→ **Problem description**
Using the entries that follow, write out the line containing "Y4Pd2ZnGa | R-3m", the line containing "P4/mmm, tetragonal |", and every line between them, exactly and nothing else.
The records START
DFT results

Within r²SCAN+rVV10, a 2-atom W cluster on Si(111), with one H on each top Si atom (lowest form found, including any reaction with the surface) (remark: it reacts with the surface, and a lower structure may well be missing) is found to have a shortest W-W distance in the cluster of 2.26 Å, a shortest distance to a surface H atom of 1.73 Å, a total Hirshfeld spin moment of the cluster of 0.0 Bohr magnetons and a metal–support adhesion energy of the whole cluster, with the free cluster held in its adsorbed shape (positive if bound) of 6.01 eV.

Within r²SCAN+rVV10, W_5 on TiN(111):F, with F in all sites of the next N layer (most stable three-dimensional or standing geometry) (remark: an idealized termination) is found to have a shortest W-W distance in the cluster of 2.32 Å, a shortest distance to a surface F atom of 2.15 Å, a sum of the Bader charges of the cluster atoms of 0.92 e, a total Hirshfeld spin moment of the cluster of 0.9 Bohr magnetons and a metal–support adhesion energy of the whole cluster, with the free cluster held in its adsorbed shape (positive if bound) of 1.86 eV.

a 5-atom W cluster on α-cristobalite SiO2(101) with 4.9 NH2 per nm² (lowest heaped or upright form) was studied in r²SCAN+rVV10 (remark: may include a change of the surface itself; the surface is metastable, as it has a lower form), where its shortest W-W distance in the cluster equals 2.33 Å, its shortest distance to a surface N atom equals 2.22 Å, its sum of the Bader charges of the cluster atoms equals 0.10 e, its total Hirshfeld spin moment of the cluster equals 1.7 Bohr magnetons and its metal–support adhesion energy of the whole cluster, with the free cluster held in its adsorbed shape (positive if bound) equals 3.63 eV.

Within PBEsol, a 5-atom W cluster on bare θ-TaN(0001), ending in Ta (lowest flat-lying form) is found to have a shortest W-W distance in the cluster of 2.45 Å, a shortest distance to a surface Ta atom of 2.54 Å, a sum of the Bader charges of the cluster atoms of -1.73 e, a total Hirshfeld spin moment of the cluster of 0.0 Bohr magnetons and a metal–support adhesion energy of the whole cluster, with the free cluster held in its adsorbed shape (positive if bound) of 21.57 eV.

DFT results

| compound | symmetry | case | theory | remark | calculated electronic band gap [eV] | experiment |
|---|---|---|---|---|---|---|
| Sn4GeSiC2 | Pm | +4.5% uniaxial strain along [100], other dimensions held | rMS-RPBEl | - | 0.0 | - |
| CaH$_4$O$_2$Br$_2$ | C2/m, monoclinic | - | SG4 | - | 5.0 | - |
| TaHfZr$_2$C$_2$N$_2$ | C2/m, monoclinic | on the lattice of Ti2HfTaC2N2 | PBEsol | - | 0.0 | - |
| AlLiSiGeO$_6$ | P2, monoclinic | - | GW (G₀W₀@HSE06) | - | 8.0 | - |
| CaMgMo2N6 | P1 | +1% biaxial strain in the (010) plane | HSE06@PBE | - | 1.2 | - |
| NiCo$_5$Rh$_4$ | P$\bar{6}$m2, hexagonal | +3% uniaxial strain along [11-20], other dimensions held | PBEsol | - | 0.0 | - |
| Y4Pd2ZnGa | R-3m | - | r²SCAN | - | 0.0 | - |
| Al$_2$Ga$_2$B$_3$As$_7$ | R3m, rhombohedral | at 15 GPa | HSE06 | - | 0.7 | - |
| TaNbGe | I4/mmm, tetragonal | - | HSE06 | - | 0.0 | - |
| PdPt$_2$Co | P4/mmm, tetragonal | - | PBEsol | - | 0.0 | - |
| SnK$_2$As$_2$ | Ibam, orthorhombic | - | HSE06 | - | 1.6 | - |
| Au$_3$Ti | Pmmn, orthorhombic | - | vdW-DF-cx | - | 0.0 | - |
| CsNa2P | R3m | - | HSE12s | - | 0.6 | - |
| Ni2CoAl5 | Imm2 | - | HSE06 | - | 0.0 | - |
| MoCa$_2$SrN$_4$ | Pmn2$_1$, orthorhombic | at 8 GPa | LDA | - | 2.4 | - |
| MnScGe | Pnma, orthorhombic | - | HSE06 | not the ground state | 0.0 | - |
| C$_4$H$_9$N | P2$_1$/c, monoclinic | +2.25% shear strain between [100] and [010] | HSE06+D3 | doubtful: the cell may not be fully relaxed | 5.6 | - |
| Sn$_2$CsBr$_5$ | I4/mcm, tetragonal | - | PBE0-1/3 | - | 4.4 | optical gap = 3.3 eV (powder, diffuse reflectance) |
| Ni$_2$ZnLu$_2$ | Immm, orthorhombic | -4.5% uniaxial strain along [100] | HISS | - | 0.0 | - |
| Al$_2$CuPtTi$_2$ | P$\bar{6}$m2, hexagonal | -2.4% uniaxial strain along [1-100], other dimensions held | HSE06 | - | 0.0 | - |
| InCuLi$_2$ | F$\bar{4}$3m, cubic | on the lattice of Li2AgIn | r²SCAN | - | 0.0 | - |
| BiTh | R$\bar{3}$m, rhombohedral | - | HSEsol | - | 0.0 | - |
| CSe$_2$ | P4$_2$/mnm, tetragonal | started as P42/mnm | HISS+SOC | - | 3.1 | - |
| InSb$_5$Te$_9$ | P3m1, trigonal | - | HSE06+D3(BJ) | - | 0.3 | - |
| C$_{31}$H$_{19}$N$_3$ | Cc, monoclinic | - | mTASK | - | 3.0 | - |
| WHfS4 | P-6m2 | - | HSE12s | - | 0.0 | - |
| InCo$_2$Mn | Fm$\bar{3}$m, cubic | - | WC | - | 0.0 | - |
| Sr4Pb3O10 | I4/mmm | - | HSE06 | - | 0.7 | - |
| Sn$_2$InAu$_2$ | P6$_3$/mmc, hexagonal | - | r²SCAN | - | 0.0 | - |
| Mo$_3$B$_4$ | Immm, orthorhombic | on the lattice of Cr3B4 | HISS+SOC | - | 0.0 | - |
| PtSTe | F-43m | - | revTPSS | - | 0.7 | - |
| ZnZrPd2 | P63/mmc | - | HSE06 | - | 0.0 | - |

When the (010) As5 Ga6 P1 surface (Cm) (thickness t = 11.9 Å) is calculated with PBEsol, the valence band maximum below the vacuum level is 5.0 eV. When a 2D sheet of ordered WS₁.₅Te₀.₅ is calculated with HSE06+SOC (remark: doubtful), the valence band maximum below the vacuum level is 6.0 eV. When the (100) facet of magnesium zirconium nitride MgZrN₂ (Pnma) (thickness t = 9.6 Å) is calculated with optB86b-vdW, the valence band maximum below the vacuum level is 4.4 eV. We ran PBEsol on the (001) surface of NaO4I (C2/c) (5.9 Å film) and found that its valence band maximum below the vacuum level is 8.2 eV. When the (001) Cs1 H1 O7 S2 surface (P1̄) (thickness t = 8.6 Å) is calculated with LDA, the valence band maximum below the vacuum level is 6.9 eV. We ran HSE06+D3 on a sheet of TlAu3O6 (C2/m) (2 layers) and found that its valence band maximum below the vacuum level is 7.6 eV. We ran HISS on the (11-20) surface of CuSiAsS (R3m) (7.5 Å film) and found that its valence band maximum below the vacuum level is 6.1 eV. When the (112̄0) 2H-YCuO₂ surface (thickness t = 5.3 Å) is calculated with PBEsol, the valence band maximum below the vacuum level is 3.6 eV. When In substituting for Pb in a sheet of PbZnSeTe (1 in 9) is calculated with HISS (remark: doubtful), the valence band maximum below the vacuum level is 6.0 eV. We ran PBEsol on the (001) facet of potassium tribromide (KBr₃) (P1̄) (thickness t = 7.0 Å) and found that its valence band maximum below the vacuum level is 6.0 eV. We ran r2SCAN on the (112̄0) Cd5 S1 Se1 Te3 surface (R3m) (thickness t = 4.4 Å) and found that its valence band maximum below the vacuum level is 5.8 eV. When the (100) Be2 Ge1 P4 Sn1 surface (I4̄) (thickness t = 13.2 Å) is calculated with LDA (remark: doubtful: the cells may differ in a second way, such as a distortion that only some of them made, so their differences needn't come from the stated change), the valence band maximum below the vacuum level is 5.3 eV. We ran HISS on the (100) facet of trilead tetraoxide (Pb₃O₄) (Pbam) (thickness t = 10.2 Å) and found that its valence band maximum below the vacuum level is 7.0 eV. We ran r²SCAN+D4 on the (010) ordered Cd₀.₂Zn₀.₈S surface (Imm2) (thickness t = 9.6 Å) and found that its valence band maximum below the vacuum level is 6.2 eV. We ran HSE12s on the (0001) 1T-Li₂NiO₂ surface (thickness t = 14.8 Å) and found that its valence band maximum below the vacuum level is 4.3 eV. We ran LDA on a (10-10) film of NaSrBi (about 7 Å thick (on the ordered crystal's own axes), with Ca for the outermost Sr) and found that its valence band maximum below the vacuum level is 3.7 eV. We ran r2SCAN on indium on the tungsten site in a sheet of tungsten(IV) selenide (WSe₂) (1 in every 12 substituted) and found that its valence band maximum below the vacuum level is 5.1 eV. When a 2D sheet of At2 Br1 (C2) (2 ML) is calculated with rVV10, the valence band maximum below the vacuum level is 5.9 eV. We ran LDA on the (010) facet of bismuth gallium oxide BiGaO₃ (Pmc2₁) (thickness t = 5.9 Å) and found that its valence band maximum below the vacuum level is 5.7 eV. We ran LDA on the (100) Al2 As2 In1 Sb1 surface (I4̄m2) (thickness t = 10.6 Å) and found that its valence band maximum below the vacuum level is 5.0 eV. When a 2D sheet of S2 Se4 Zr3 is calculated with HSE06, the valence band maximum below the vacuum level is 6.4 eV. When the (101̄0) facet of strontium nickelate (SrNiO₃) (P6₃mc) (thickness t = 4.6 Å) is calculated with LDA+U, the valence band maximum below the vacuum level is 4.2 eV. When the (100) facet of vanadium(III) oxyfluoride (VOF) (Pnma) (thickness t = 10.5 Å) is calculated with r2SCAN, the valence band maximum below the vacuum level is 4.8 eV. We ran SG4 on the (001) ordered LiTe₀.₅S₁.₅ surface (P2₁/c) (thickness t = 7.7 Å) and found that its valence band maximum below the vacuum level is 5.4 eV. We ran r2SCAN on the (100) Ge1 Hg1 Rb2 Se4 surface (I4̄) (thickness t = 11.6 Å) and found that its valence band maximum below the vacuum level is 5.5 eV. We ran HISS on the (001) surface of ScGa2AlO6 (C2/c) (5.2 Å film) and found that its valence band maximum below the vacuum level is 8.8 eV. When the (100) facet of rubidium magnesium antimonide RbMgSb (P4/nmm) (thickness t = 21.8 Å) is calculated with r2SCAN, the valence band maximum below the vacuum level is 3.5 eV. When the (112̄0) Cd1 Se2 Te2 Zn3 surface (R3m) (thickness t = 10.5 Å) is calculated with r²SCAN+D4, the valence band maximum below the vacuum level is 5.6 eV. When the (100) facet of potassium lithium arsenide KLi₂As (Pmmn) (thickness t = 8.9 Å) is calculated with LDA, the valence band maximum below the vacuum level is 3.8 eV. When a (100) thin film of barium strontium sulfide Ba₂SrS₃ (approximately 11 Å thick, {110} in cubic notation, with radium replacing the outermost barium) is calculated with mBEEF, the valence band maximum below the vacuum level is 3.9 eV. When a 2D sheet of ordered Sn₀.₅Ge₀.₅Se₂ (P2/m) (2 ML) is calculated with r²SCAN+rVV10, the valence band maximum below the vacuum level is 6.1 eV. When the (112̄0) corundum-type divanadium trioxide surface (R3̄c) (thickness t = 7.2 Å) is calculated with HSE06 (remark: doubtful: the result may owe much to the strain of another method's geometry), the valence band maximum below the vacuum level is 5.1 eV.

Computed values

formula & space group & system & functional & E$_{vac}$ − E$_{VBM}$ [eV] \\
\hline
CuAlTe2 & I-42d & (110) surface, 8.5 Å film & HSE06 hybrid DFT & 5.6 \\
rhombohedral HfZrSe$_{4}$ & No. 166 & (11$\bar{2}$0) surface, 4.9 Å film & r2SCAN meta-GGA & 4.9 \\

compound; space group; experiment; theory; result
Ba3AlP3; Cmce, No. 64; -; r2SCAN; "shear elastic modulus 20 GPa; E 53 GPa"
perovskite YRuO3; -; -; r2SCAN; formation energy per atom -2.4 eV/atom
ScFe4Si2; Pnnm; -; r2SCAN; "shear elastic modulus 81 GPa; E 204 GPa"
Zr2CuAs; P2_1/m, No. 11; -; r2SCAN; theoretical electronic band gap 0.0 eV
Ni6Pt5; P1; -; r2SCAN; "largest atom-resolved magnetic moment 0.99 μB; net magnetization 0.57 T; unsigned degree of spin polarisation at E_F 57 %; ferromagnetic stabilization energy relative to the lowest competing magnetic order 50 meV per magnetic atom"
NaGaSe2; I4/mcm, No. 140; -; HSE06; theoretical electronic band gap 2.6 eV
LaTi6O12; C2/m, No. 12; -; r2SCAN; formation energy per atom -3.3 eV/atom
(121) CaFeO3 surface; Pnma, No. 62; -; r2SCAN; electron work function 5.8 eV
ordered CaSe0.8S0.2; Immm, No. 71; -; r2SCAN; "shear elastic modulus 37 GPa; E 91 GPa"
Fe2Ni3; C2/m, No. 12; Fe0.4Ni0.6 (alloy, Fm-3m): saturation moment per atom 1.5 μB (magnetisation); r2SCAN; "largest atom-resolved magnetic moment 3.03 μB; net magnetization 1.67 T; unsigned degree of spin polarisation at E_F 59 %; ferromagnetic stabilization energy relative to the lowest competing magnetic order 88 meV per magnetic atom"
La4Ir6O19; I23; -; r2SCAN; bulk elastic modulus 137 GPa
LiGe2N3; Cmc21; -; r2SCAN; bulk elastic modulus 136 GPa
The records END
→ **Completed task**
| Y4Pd2ZnGa | R-3m | - | r²SCAN | - | 0.0 | - |
| Al$_2$Ga$_2$B$_3$As$_7$ | R3m, rhombohedral | at 15 GPa | HSE06 | - | 0.7 | - |
| TaNbGe | I4/mmm, tetragonal | - | HSE06 | - | 0.0 | - |
| PdPt$_2$Co | P4/mmm, tetragonal | - | PBEsol | - | 0.0 | - |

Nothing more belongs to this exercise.